[LAU] OT: C or C++?
dlphillips at woh.rr.com
Fri Oct 15 10:23:18 UTC 2010
Josh's original question seems to have morphed into another LAU monster. :)
I'll respond with a different perspective, that of the amateur coder who
has zero background in formal studies of computer science. To misquote
Dr. McCoy from Star Trek, "Damn it, Jim, I'm a musician, not a programmer !"
In the 80s I learned some x86 assembly and C, primarily because I wanted
to know more about the internals of Csound. Later I looked into Lisp and
Tcl/Tk. Recently I've been dabbling in Java, mainly due to an interest
in Processing. In each case I had a specific goal in mind, one to which
a specific language had been recommended. Since my goals were very
low-level - I didn't need a GUI or realtime capabilities for most of
what I was doing - I didn't need to learn every little detail of any
particular language. When I hit the wall with my laughably tiny skills I
always knew where to turn for help (props to the awesome LADders !).

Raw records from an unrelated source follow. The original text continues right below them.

Calculations on holes in Cu₂C₃S₃ (space group P1̄) with r²SCAN + SOC (remark: The undoped crystal's own electrons and holes change the coefficient by 10 μV/K or more up to 10²¹ per cm³ at 300 K, up to 10²¹ at 600 K and up to 10²¹ at 900 K, and the second set's often at heavier doping and lower temperature too. Those values, of which some even have their sign reversed, hang on the overlap, and on giving electrons and holes the same relaxation time. r2SCAN can close a real gap. HSE06 gives these bands no gap) yield a S (900 K, doping 1e+18 cm⁻³) of -35 μV/K, a S (900 K, doping 1e+19 cm⁻³) of -35 μV/K, a S (900 K, doping 1e+20 cm⁻³) of -34 μV/K and a S (900 K, doping 1e+21 cm⁻³) of -17 μV/K.
Calculations on CoCr₂Se₄ (space group C2/m) with r²SCAN yield a frequency-pressure slope of the highest phonon mode of 3.8 cm-1/GPa, a Grüneisen parameter γ_i of the highest-wavenumber mode of 0.88, a lowest mode Grüneisen parameter γ_i, excluding modes below 50 cm-1 of 0.3 and a bulk modulus of 67 GPa.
Pb3SnTi2O9 (space group No. 123), under 1.5 GPa by TPSS -> computed electronic band gap 1.79 eV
Compound  Theory  Remark  Barrier height ΦBp [eV]
Ti3Ni gate electrode on a-SiO2  r2SCAN with HSE06 band edges  a learned potential made the glass; doubtful  5.502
First-principles data

a-SiO$_{2}$ with an OH site density of 4.1 sites/nm², reaction [C7H17NO2Si]H* + Hf(NMe2)4 → [C7H17NO2Si]Hf(NMe2)3* + HNMe2 (Hf(NMe2)4 = tetrakis(dimethylamido)hafnium) at a full inhibitor layer of (3-aminopropyl)triethoxysilane (bound by APTES + H* → SiC7H18NO2* + C2H6O; 1.4 per nm²), less one molecule per cell,, slab cell with a surface area of 1.45 nm²
functional: ωB97M-V//r2SCAN+rVV10
remark: not checked against measurements; one patch of a glass that a learned potential made; the slab has a lower form
transition-state level, with the zero of energy at the separated reactants: -0.33 eV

Compound  Space group  Case  Method  V/N [Å³ per atom]  lab value
ordered In0.25Ga0.25Al0.5N  Cm  -1% biaxial strain in the (001) plane  SevenNet-0 (machine-learned potential)  12.1  -
In2Ga2PSb3  Amm2  +0.8% biaxial strain in the (001) plane  DFT (PBE)  31.3  -
Cd2Sn2Se3S  I4/mmm  at 1 GPa  PET-OMAD-S (machine-learned potential)  23.2  -
ZnO  -  +1.5% biaxial strain in the (0001) plane  DFT (PBE)  12.6  unstrained ZnO (P63mc): volume 11.90 Å³/atom (293 K, diffraction)
C15 ZrV2  -  +0.5% biaxial strain in the (110) plane  SCAN  16.3  unstrained ZrV2 (Fd-3m): volume 17.01 Å³/atom (diffraction)
TiPtZn2  Fm-3m  -  DFT (PBEsol)  14.0  -
SrZrO3  Amm2  -  SevenNet-l3i5+D3(BJ) (machine-learned potential)  14.6  SrZrO3 (Pnma): volume 13.79 Å³/atom (diffraction)
ordered Ga0.75Al0.25P  Amm2  +1% biaxial strain in the (001) plane  DFT (PBE)  21.1  -
SrBiSbO6  P312  -  PET-OMat-S (machine-learned potential)  15.9  -
51R-SiC  -  +0.5% biaxial strain in the (0001) plane  EDIP (force field)  10.5  unstrained SiC (51-layer polytype, R3m): volume 10.34 Å³/atom (diffraction)
Sc2InN3  C2/c  -  SevenNet-0 (machine-learned potential)  12.0  -
AlNbO4  P-4m2  -  SevenNet-l3i5 (machine-learned potential)  10.2  -
CrVO3  R32  -1% biaxial strain in the (0001) plane  DFT (PBE)  9.8  -
ZnSnN2  P-6m2  -  rev-vdW-DF2  15.1  -
LaSc  P4/mmm  +1% biaxial strain in the (001) plane  DFT-LDA  27.6  -
Ce2CoAgIn  Pmc21  -2% biaxial strain in the (100) plane  DFT (PBE)  22.5  -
{"formula": "gas-phase reaction Co(MeCp)2 + NH3 → Co(MeCp)(NH2) + MeCpH", "xc": "PBE0-D3(BJ)", "remark": "a ground state's spin is unsure", "magnitude of the transition state's imaginary frequency [cm-1]": 683, "N-H distance in the transition state (breaking bond) [Å]": 1.544, "Co-C distance in the transition state (breaking bond) [Å]": 3.051, "C-H distance in the transition state (forming bond) [Å]": 1.223, "Co-N distance in the transition state (forming bond) [Å]": 1.901}
{"formula": "gaseous LaBr2⁺", "case": "singlet, cation of: lanthanum dibromide", "xc": "ωB97X-D3(BJ)", "La-Br distance (center to ligand) [Å]": 2.618, "Br-La-Br angle [degrees]": 108}
{"formula": "unimolecular gas-phase decomposition of ScCl3(AsH3) to ScCl3 + AsH3", "xc": "PBE0-D3(BJ)//ωB97X-D3(BJ)", "remark": "not checked against measurements", "bond dissociation energy at 0 K [eV]": 0.82}
{"formula": "an O vacancy near the interface of amorphous SiO2 on amorphous InGaZnO4", "case": "1.5 Å into the amorphous SiO2 from interface 2, at a site bonded to 2 Si, Fermi level at the VBM of amorphous InGaZnO4, against O2 molecules", "xc": "HSE06", "remark": "one site in one model; not converged with the cell's size; not checked against measurements", "formation energy (charge +1) [eV]": 1.80}
{"formula": "NaPd3Si2", "sg": "Imm2", "case": "r2SCAN structure, axes c < a < b", "xc": "LAK + Boltzmann transport with a constant mean free path", "remark": "not checked against measurements", "transverse orbital magnetoresistance Δρ/ρ (averaged over three axes, with field times mean free path at 100 T nm) [%]": 1.8, "transverse orbital magnetoresistance Δρ/ρ (averaged over three axes, with field times mean free path at 1000 T nm) [%]": 58, "longitudinal orbital magnetoresistance Δρ/ρ (averaged over three axes, with field times mean free path at 100 T nm) [%]": 0.62, "longitudinal orbital magnetoresistance Δρ/ρ (averaged over three axes, with field times mean free path at 1000 T nm) [%]": 12}
{"formula": "amorphous InGaO_x (In/Ga = 3/1)", "case": "Ga atom (bonded to 4 O; 2.93 Å from the defect) at interstitial H (charge +1; as a hydroxyl; nearest metals In at 2.5 Å, In at 2.7 Å, In at 2.7 Å, Ga at 2.8 Å and Ga at 2.9 Å)", "xc": "r2SCAN", "remark": "not checked against measurements; a learned potential made the glass; includes a lasting rearrangement of the glass; without the cell's charged background, about 0.2 eV higher per unit of positive charge; with the core hole its sign may differ", "initial-state Ga 1s binding-energy shift (relative to its element's mean in the defect-free film) [eV]": 0.06, "initial-state Ga 1s binding-energy shift (relative to the same atom without the defect) [eV]": 0.14}
{"formula": "clean W(110)", "case": "ordered monolayer of the sulfonic acid C4H10O3S (R-SO3H → RSO3* + ½ H2, R = butyl), 3.54 × 10¹⁴ molecules/cm², 1 per cell", "xc": "BEEF-vdW on rev-vdW-DF2 geometries", "remark": "not checked against measurements", "reaction energy per molecule (from the uncoated surface and the gas, negative if favourable) [eV]": -2.21, "work function of the uncoated surface [eV]": 5.06}
{"formula": "germanium", "sg": "Fd-3m", "case": "Bi substituting for Ge at an intrinsic stacking fault (ISF) on (111), 0 charge state, dopant plus its carrier as at high doping levels, with respect to its bulk site", "xc": "r2SCAN (VASP)", "remark": "not checked against measurements", "site energy (0.4 Å from the fault's middle, in hexagonal stacking) [eV]": -0.108, "site energy (2.9 Å from the fault's middle, in hexagonal stacking) [eV]": -0.062, "site energy (3.7 Å from the fault's middle, in cubic stacking) [eV]": -0.054, "site energy (10.3 Å from the fault's middle, in cubic stacking) [eV]": -0.005}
| formula | symmetry | case | lab value | method | result |
|---|---|---|---|---|---|
| rhombohedral Li₄NCl(112̄0) slab | No. 166 | 5.4-Å-thick slab | - | revPBE | CBM depth below vacuum 0.97 eV |
| Ni2Zn2SbAs | P4mm | P substituting for As, 1 in 4 | - | PBEsol | c-axis lattice parameter 6.845 angstrom; mean dopant-site bond length (CN = 5) 2.329 angstrom; volumetric strain based on volume per atom 1.222 % |
| AlNbO4 | Pbcn | Cl substituting for O (next to 1 Al and 2 Nb), 1 in 32 | - | r²SCAN | a 4.538 angstrom; b-axis lattice constant 11.29 angstrom; c-axis lattice parameter 4.812 angstrom; mean dopant-site bond length (CN = 3) 2.366 angstrom; volumetric strain based on volume per atom 2.387 % |
| theta-aluminum(III) oxide(100) slab | - | 11.6-Å-thick slab | bulk Al2O3 (α, R-3c): band gap 8.8 eV (direct) | PBE | computed Eg^dir 4.422 eV |
| monoclinic InSc₄YN₆ | No. 8 | Ti at the Sc position (Ti_Sc) (site 3 of 4), 1 in every 8 substituted | - | PET-OMat-S (machine-learned potential) | substitution energy 0.81 eV |
| monoclinic hafnium titanate | No. 4 | - | HfTiO4 (orthorhombic, Pbcn): optical gap 3.42 eV (film, annealed, indirect allowed transition, XPS Hf:Ti 0.38:0.62, optical absorption) | HSE06 | computed widest band gap in the vicinity of the Fermi level 4.367 eV; computed highest occupied to lowest unoccupied eigenvalue gap 4.367 eV |
| monoclinic GeSiN₂O(010) slab | No. 9 | 8.5-Å-thick slab | - | PBEsol | mean nearest-neighbor separation 1.685 angstrom; slab thickness between the outermost nuclei 7.125 angstrom; minimum interatomic distance 1.619 angstrom |
| hcp Au | P63/mmc | (0001) surface, 12.2 Å film | Au (fcc, Fm-3m): mean surface energy 1.4 J/m² (solid surface tension) | PBE | surface energy per unit area 0.65 J/m² |
| tetragonal AlSc₄N₅ | No. 87 | - | - | PBEsol | V/N 10.6 A^3/atom |
| Ti2TaW3 | P3m1 | (11-20) surface, 4.5 Å film | - | PET-OMAD-S (machine-learned potential) | surface energy per unit area 2.66 J/m² |
| trigonal iron trichloride | No. 149 | 2D slab, 1L nanosheet | - | PBEsol | highest spin moment of any atom 3.902 μ_B |
| Al2B3N4P | Cm | neutral N vacancy (next to 2 B), 30-atom cell | - | PBEsol | maximum change in position of a host atom 0.299 angstrom |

I assume Josh is looking in the same direction. IIRC he stated he wasn't
interested necessarily in gaining a professional's skill. Neither was I,
but I knew that a little command of something like C or Java might
enable me to write a few helpful apps for my own uses. In fact I did
write a few dozen instrument and score generators for Csound, they were
quite useful for my purposes.
Btw, I've found it most helpful to learn from a text with real-world
examples for musical purposes. I learned more about Lisp through Rick
Taube's Notes From The Metalevel than I ever did with the standard
texts. I'm now working my way through Andrew Brown's book on jMusic,
picking up some very useful advice on using Java. It's not always
possible to find such a text for any given language, but plenty of
relevant (i.e. music-related) code exists for C, C++, Python, and so forth.
Just a couple pfennigs from a perpetual novice.